After completing this lesson, you will be able to: • Explain the importance and features of SparkSQL • Describe the methods to convert RDDs to DataFrames • Explain a few concepts of SparkSQL, and • Describe the concept of hive integration
4.3 Importance of Spark SQL
Let us first understand the importance of SparkSQL. It is a module of Spark that is used for structured data processing. The module is capable of acting as a distributed SQL query engine and provides a feature called DataFrames that provides programming abstraction. The module allows you to query structured data in programs of Spark by using SQL or a similar DataFrame API. Moreover, it can be used with different platforms such as Scala, Java, R, and Python. SQL and DataFrames provide a collective method for accessing multiple data sources, which include Avro, Hive, ORC, JSON, Parquet, and JDBC. Data can also be joined among these sources. For ETL and business intelligence tools, Spark offers industry standard ODBC and JDBC connectivity. The image given on the screen shows the integration of various components.
4.4 Benefits of Spark SQL
SparkSQL provides hive compatibility. It reuses the Hive metastore and frontend. Due to this, it is completely compatible with the existing Hive queries, UDFs, and data. To get benefitted with this feature, just install it with Hive. The image on the screen shows the interaction of these components. In addition, it mixes SQL queries with programs of Spark easily. For making queries fast, it also includes a cost-based optimizer, code generations, and columnar storage. Moreover, this module uses the Spark engine that allows it to scale to multi hour queries and thousands of nodes. This feature gives full mid-query fault tolerance. With this module, you do not need to use a different engine for the historical data
Let us now understand the concept of dataframes. It is a distributed collection of data, in which data is organized into columns that are named. You can compare it with a data frame in R or Python or a table in a relational database, however with much richer optimization functionality. To construct a dataframe, you can use various sources like tables in Hive, structured data files, existing RDDs, and external databases. To convert them to RDDs, you can call the rdd method that returns the DataFrame content as an RDD of rows. The DataFrame API is available for different platforms like R, Scala, Python, and Java. Note that in prior versions of Spark SQL API, SchemaRDD has been renamed to DataFrame.

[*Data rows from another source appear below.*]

Computed values

Crystal & Space group & Method & Remark & Result \\
\hline
CaGa2Te4 & Cccm & DFT-r2SCAN & - & harmonic mean of the directional hole effective masses 0.458 mₑ; largest normal-mode wavenumber at the simulation cell's Brillouin-zone center 239.5 cm-1 \\
AlPSe$_{3}$Te & P1, no. 1 & r²SCAN+D3(BJ) & - & harmonic mean of the directional hole effective masses 0.680 mₑ \\
CsKSbH & P3m1 & BEEF-vdW & doubtful & harmonic mean of the directional hole effective masses 2.654 mₑ \\
Mg$_{4}$O$_{6}$SnZn & P$\bar{3}$m1, no. 164 & DFT-PBEsol & - & harmonic mean of the directional hole effective masses 1.463 mₑ; VRH shear modulus G 70.25 GPa; modulus of elasticity (Hill average) 182.3 GPa; elastic stiffness constant C$_{11}$ 260.2 GPa; elastic stiffness constant C$_{12}$ 94.20 GPa \\
Ag$_{2}$H$_{3}$Rb & Immm, no. 71 & LMBJ & - & harmonic mean of the directional hole effective masses 0.697 mₑ \\
BiLiSSe & R3m, no. 160 & SCAN+rVV10 & - & harmonic mean of the directional hole effective masses 0.835 mₑ \\
CsH$_{2}$I & Pmmn, no. 59 & rVV10 & doubtful & harmonic mean of the directional hole effective masses 1.489 mₑ \\
LuO$_{6}$Sc$_{3}$ & R3, no. 146 & DFT-PBEsol & doubtful & harmonic mean of the directional hole effective masses 1.908 mₑ \\
Al$_{5}$Ga$_{2}$P$_{7}$ & Imm2, no. 44 & DFT-PBEsol & - & harmonic mean of the directional hole effective masses 0.364 mₑ; VRH shear modulus G 47.56 GPa; modulus of elasticity (Hill average) 120.6 GPa; Poisson's ratio ν$_{H}$ in the Hill approximation 0.267; hardness (Vickers, empirical estimate) 7.182 GPa; v$_{L}$ (polycrystal) 7.237 km/s \\
AuBr$_{5}$Li$_{4}$ & R3m, no. 160 & DFT-r2SCAN & - & harmonic mean of the directional hole effective masses 1.454 mₑ \\
MgZn2Se3 & Cm & WC & - & harmonic mean of the directional hole effective masses 0.321 mₑ; alloy formation enthalpy from the R3m parent compounds MgSe and ZnSe 8.852 meV atom⁻¹ \\
Sr4PoS3 & Pm-3m & DFT-r2SCAN & - & harmonic mean of the directional hole effective masses 0.417 mₑ; largest normal-mode wavenumber at the simulation cell's Brillouin-zone center 188.2 cm-1; alloy formation enthalpy from the Fm$\bar{3}$m parent compounds SrPo and SrS 127.2 meV atom⁻¹ \\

The other component of SparkSQL is SQLContext. The SQLContext class or any of its descendants acts like the entry point into all functionalities. You just need a SparkContext to build a basic SQLContext. The code given on the screen shows how to create an SQLContext object. In addition, you can also build a HiveContext for availing the benefit of a superset of the basic SQLContext functionality. It also provides more features such as the writing ability for queries by using the more comprehensive HiveSQL parser. Other features are accessing Hive UDFs and the read data ability from Hive tables. The entire data sources that are available to an SQLContext still exist. Therefore, you do not require an existing Hive setup for using a HiveContext.
4.7 SQLContext (contd.)
HiveContext is just packaged separately for avoiding the dependencies of Hive in the default Spark build. For your applications, if these dependencies are not a concern, then HiveContext is recommended for Spark 1.3. The future releases will be focused on getting SQLContext up to feature parity with a HiveContext. You can also use the spark.sql.dialect option to select the specific variant of SQL, which is used for parsing queries. To change this parameter, you can use the SET key=value command in SQL or the setConf method on an SQLContext. The only dialect available for an SQLContext is “sql” that makes use of a simple SQL parser. However, in a HiveContext, the default is “hiveql”, which is much more comprehensive. Therefore, it is recommended for most use cases. On an SQLContext, the sql function allows applications to programmatically run SQL queries and then return a DataFrame as a result. The code given on the screen shows the use of the sql function.
4.8 Creating a DataFrame
Let us now view an example code to create a DataFrame. In this example, a DataFrame is being created based on a JSON file content.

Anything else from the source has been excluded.